[GOAL OF THE EXERCISE]:
Using the text about Ramalinga Raju and Satyam Computers, answer these questions.
1. How long was the prison sentence Raju received on 9 April 2015?
2. With how many employees was the company founded in 1987?
3. How many pairs of shoes did his collection of luxurious goods include?

[TEXT PROVIDED]:
☆ ☆ ☆ ☆ ☆

First generation entrepreneurs often have total or majority ownership of the entity that they have founded. This also means that oftentimes, they wield total power within the company. When they use this power with restraint for the good of the company and employees, it can consolidate a culture of healthy growth and vision in the enterprise. On the other hand, there is a real danger that they can end up misusing this power, often to disastrous consequences.

An example of the latter is Ramalinga Raju, an early IT czar and former head of Satyam Computers in India. On 9 April 2015, he was sentenced to 7 years in prison and a fine of nearly $1 million for accounting malpractices in one of the country’s biggest ever corporate scandals. In an incident often referred to as India’s Enron, the accounting fraud and inflated profits of Satyam Computers caused the company to collapse in 2009 and cost shareholders $2 billion.

The scandal was a huge fall from grace for a man whose company was founded in 1987 with 20 employees but then grew to one of India’s biggest IT players with 40,000 employees, 185 Fortune 500 clients, and operations in 66 countries. Many in India were shocked to hear the scandalous revelations of a nationally respected man who had received the E&Y Award for Entrepreneur of the Year, as even the Golden Peacock Award for Excellence in Corporate Governance.

But entrepreneurial success had changed Raju. He had an insatiable greed to own land – it is said that he owned property in 63 countries. Raju had siphoned off funds from Satyam to buy more and more land, and when land values slumped, he had a serious problem on his hands. His incredibly lavish lifestyle was also brought to light, as it was revealed that his collection of luxurious goods included 321 pairs of shoes, 310 belts, 13 cars including Mercedes and BMW, and even a priceless telescope that was installed in his personal residence.

According to investigators, Raju began cooking the books from 2001 and artificially increasing the share price after he saw a Satyam subsidiary trading at twice its value on the NASDAQ exchange. Realizing that this was a means to access huge amounts of money, Raju claimed in 2006 that Satyam had crossed the $1 billion mark in revenues. In the meantime, he reduced the promoters’ share in Satyam from 80% in 2001 to nearly 0% in 2008. By the time the scandal broke out, the unsuspecting investors had suffered massive losses.

☆ ☆ ☆ ☆ ☆

[DATASET CONTENT]:
Computed values

trigonal SnGe2STe2 in P-3m1 by PET-MAD-S 1.6 (machine-learned potential) -> lowest optical phonon at the zone centre (negative if imaginary) -115.2 cm⁻¹
rhombohedral elemental sulfur, 1 GPa by HSE06+D3 -> lowest optical phonon at the zone centre (negative if imaginary) 85.33 cm⁻¹
tetragonal BeNa2GeO4 in I-4 by DFT-PBEsol -> lowest optical phonon at the zone centre (negative if imaginary) 132.9 cm⁻¹
monoclinic C2N4O4S3 in C2/c by r2SCAN+D3(BJ) -> lowest optical phonon at the zone centre (negative if imaginary) 43.48 cm⁻¹
hexagonal MgIn2P2 in P6_3/mmc by DFT-PBEsol -> lowest optical phonon at the zone centre (negative if imaginary) 35.53 cm⁻¹
indium(II) sulfide (InS), ultrathin sheet by DFT-PBEsol -> lowest optical phonon at the zone centre (negative if imaginary) 43.76 cm⁻¹
Mo2P in I4/mcm by SG4 -> lowest optical phonon at the zone centre (negative if imaginary) 147.6 cm⁻¹
tetragonal Lu2PN2 in I4/mmm by MACE-MPA-0 (machine-learned potential) -> lowest optical phonon at the zone centre (negative if imaginary) 65.91 cm⁻¹
tetragonal Lu2BiO2 in I4/mmm by SevenNet-0 (machine-learned potential) -> lowest optical phonon at the zone centre (negative if imaginary) 37.43 cm⁻¹
rhombohedral Pt3Cu2 in R-3m by MEAM (force field) -> lowest optical phonon at the zone centre (negative if imaginary) 42.04 cm⁻¹
tetragonal Hf4VC2N3 in I4mm by SevenNet-l3i5 (machine-learned potential) -> lowest optical phonon at the zone centre (negative if imaginary) 61.37 cm⁻¹
rhombohedral butter of arsenic (AsCl3) in R-3 by r2SCAN+D3(BJ) -> lowest optical phonon at the zone centre (negative if imaginary) 38.65 cm⁻¹
tetragonal CoCu5Ni2 in I4/mmm by DFT-PBEsol -> lowest optical phonon at the zone centre (negative if imaginary) 142.5 cm⁻¹
Mn16GaGe in C2/m by PET-OMat-S (machine-learned potential) -> lowest optical phonon at the zone centre (negative if imaginary) -50.04 cm⁻¹
TiCu2Pt in P4/mmm by PET-OMat-S (machine-learned potential) -> lowest optical phonon at the zone centre (negative if imaginary) 88.53 cm⁻¹
monoclinic BeMg2Te2Se in Cm by DFT-PBEsol -> lowest optical phonon at the zone centre (negative if imaginary) 32.17 cm⁻¹, mean electronic relative permittivity 6.077, long-wavelength refractive index (mean over directions) 2.465
tetragonal Pd4Au5 in I4/mmm by SevenNet-0 (machine-learned potential) -> lowest optical phonon at the zone centre (negative if imaginary) 59.66 cm⁻¹
monoclinic Ti8Co4SnSb3 in Cm by PET-OMat-S (machine-learned potential) -> lowest optical phonon at the zone centre (negative if imaginary) 67.10 cm⁻¹
tetragonal Sc2TiPd in P4/mmm by MACE-MPA-0 (machine-learned potential) -> lowest optical phonon at the zone centre (negative if imaginary) 110.7 cm⁻¹
trigonal Rh2Pt7 in P-31m by DFT-PBEsol -> lowest optical phonon at the zone centre (negative if imaginary) 78.41 cm⁻¹
triclinic C7H6IN3O4S2 in P1 by rVV10 -> lowest optical phonon at the zone centre (negative if imaginary) 48.11 cm⁻¹
orthorhombic Cu2CdSiTe4 in Aem2 by PET-MAD-S 1.6 (machine-learned potential) -> lowest optical phonon at the zone centre (negative if imaginary) 32.24 cm⁻¹
monoclinic MnPtS4 in C2/m by BEEF-vdW -> lowest optical phonon at the zone centre (negative if imaginary) 103.7 cm⁻¹
orthorhombic Ga7N3As3Sb in Imm2 by PET-OMAD-S (machine-learned potential) -> lowest optical phonon at the zone centre (negative if imaginary) 43.79 cm⁻¹
cubic SrMoSe3 in Pm-3m by DFT-PBEsol -> lowest optical phonon at the zone centre (negative if imaginary) -78.47 cm⁻¹
AgZn5 in P-62m by HSE12s -> lowest optical phonon at the zone centre (negative if imaginary) 96.27 cm⁻¹
monoclinic CCl3F3Si in C2/m, 1.5 GPa by HSE06+D3 -> lowest optical phonon at the zone centre (negative if imaginary) 18.09 cm⁻¹
tetragonal La2As in I4/mmm by MACE-MPA-0 (machine-learned potential) -> lowest optical phonon at the zone centre (negative if imaginary) 24.92 cm⁻¹
tetragonal In2GaP2As in I4mm by MACE-MPA-0 (machine-learned potential) -> lowest optical phonon at the zone centre (negative if imaginary) -87.86 cm⁻¹
LaMnAl6 in P4/mmm by DFT (r2SCAN) -> lowest optical phonon at the zone centre (negative if imaginary) 81.74 cm⁻¹
tetragonal Pd8Ag in I4/mmm by PET-OMat-S (machine-learned potential) -> lowest optical phonon at the zone centre (negative if imaginary) -35.11 cm⁻¹
orthorhombic Au2CuIn in Pmmn by DFT-PBEsol -> lowest optical phonon at the zone centre (negative if imaginary) 42.61 cm⁻¹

☆ ☆ ☆ ☆ ☆

[OUTPUT BELOW]:
1. 7 years.
2. 20 employees.
3. 321 pairs.